Is Pittsburgh’s ‘jock tax’ soon to be history?

Summary: The Pennsylvania Commonwealth Court upheld an Allegheny County Common Pleas Court ruling that struck down Pittsburgh’s “non-resident sports facility usage fee” (fee). Professional sports leagues and athletes who were subject to what became known as the “jock tax” originally filed a lawsuit in 2019.

 

 

The Pennsylvania General Assembly authorized the fee for cities of the second class in Act 222 of 2004.  Non-residents who engage in an athletic event or other performance at a facility that received public dollars for construction or maintenance are subject to it.  The act permits a flat dollar amount or a percentage not to exceed 3 percent of earned income “attributable to the usage of the facility.”  Those subject to the fee are exempt from the 3 percent combined earned income tax levied by the city and Pittsburgh Public Schools.

What the task requires:
Answer these about the article on Pittsburgh's jock tax:
(a) Which court upheld the ruling that struck down the fee?
(b) In what year did the leagues and athletes first file their lawsuit?
(c) Under which act did the General Assembly authorize the fee?

Dataset content:

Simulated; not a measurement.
{"formula": "Cs2Eu(CO3)2", "space_group": "R-3m", "property": "relaxed structure and formation energy", "method": {"name": "r²SCAN", "program": "dft", "known_error": "On oxides and halides in our tests, it missed measured formation enthalpies by 0.07 eV per atom and volumes by 1% on average. Its competing phases and elements may have used any of our builds. Put on one zero, their energies agreed within 0.13 meV per atom in nine of ten, but about one magnetic run in fifty ended in another state."}, "notes": ["The hull is built from a list of measured and predicted phases of these elements, in the same method. Most of those were relaxed by a learned potential and then loosely by DFT, which in a few left the potential's cell as it was.", "Our list of phases has no other structure of this formula, so none was compared.", "r²SCAN can make the volume of a compound of divalent Eu 5% too small.", "r²SCAN can choose the wrong magnetic order, or give one to a crystal that really has none."], "caution": "Some of these results are doubtful; see the notes after them.", "values": {"formation_energy_eV_per_atom": -2.101, "energy_above_hull_meV_per_atom": 12, "cohesive_energy_eV_per_atom": 5.36, "band_gap_eV": 0.8, "gap_is_direct": false, "least_direct_gap_eV": 0.85, "density_g_per_cm3": 4.68, "volume_Å3_per_atom": 17.33, "magnetic_order": "ferromagnetic", "kind_of_order_is_decided_in_this_method": false, "net_moment_μB_per_formula_unit": 7.0, "dimensions_of_bonding": 3, "is_polar": false, "nearest_neighbours_Å": {"C–O": 1.29, "Eu–O": 2.48, "Cs–O": 3.07}, "neighbours": {"Cs": "9 O (6 at 3.07 and 3 at 3.48 Å) and 4 C (3 at 3.47 and 1 at 3.78 Å) [3 more O at 4.00 Å]", "Eu": "6 O at 2.48 Å [EuO₆ octahedron]", "C": "3 O at 1.29 Å and 4 Cs (3 at 3.47 and 1 at 3.78 Å)", "O": "1 C at 1.29 Å, 1 Eu at 2.48 Å and 3 Cs (2 at 3.07 and 1 at 3.48 Å)"}, "shortest_distances_of_other_pairs_Å": {"Cs–Cs": 3.81}, "lowest_mixture_of_other_formulas": [{"formula": "Cs2CO3", "space_group": "P2_1/c", "share_of_atoms": 0.545, "formation_energy_eV_per_atom": -1.882, "structure_is_from": "the Materials Project"}, {"formula": "EuCO3", "space_group": "Pnma", "share_of_atoms": 0.455, "formation_energy_eV_per_atom": -2.392, "structure_is_from": "the Materials Project"}], "energy_above_that_mixture_meV_per_atom": 12}, "structure": {"cell": {"a": 5.777, "c": 19.791}, "sites": [["Cs", "6c", 0, 0, 0.2134], ["Eu", "3a", 0, 0, 0], ["C", "6c", 0, 0, 0.4044], ["O", "18h", 0.1291, 0.8709, 0.5954]], "relaxed_in": "r²SCAN", "before_relaxation": {"source": "a calculated one from the Open Quantum Materials Database", "space_group": "R-3m", "cell": {"a": 5.7, "c": 19.288}, "sites": [["Cs", "6c", 0, 0, 0.2134], ["Eu", "3a", 0, 0, 0], ["C", "6c", 0, 0, 0.4026], ["O", "18h", 0.1318, 0.8682, 0.5972]]}}, "notes_on_the_results": {"notes": ["DFT reaches this structure both by itself and after a learned potential has taken the relaxation's first steps. No distortion of lower symmetry was looked for, except any that an order of spins or orbitals brings, so the crystal may be unstable against one.", "The lowest orders that were compared lie within 1 meV per magnetic atom of each other, so in this method the crystal would order only below about 10 K, if at all, unless other pairs of spins couple more strongly.", "Through its 6 O, Eu shares corners with 6 C. Through its 3 O, C shares corners with 3 Eu. That count leaves out Cs.", "The formation energy is relative to bcc Cs, distorted bcc Eu (antiferromagnetic in r²SCAN), graphite and O₂ molecules.", "The magnetic order is undecided, since the lowest states are too close to rank with confidence.", "The gap depends on the order: in r²SCAN and on the same k-points, another state, with opposed spins and no net moment, has a gap that is 0.11 eV wider.", "The band gap is indirect, from a point near k = (0.36, 0.29, 0.39) to the zone-boundary point k = (0, 0, 1.5). Both edges of the gap belong to the majority spin. The least direct gap within one spin lies at the zone-boundary point k = (0, 0, 1.5). r²SCAN puts europium's filled 4f states too high, so the real gap may be much wider than r²SCAN's. Here k is in the reciprocal axes of the conventional cell."]}, "run_times": {"relaxation_and_ground_state": ["The learned potential PET-OMat, first guess at the structure, which DFT may not use (11 atoms): 13 s on 4 vCPUs (AMD EPYC).", "r²SCAN single point, 10 runs (spin-polarised): from 12 s (11 atoms, 108 k-points, light settings) to 24 s (11 atoms, 256 k-points) on 4 vCPUs (Intel Xeon), summing to 2.9 min.", "r²SCAN single point, 3 runs (22 atoms, spin-polarised): from 9 s (64 k-points, light settings) to 13 s (54 k-points, light settings) on 16 vCPUs (Intel Xeon), summing to 32 s.", "r²SCAN relaxation, 2 runs (11 atoms, 108 k-points, spin-polarised): 11 s (2 steps) and 14 s (8 steps) on 16 vCPUs (Intel Xeon).", "r²SCAN relaxation (11 atoms, 4×4×4 k-mesh, spin-polarised, 7 steps): 18 s on 4 vCPUs (AMD EPYC).", "r²SCAN single point with band energies, 2 runs (11 atoms, 242 k-points, spin-polarised): 10 s (bands at 25 k-points) and 26 s (bands at 91 k-points) on 16 vCPUs (Intel Xeon).", "Together these used 39 vCPU-minutes."]}}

Answer for this exercise:
(a) The Pennsylvania Commonwealth Court.
(b) 2019.
(c) Act 222 of 2004.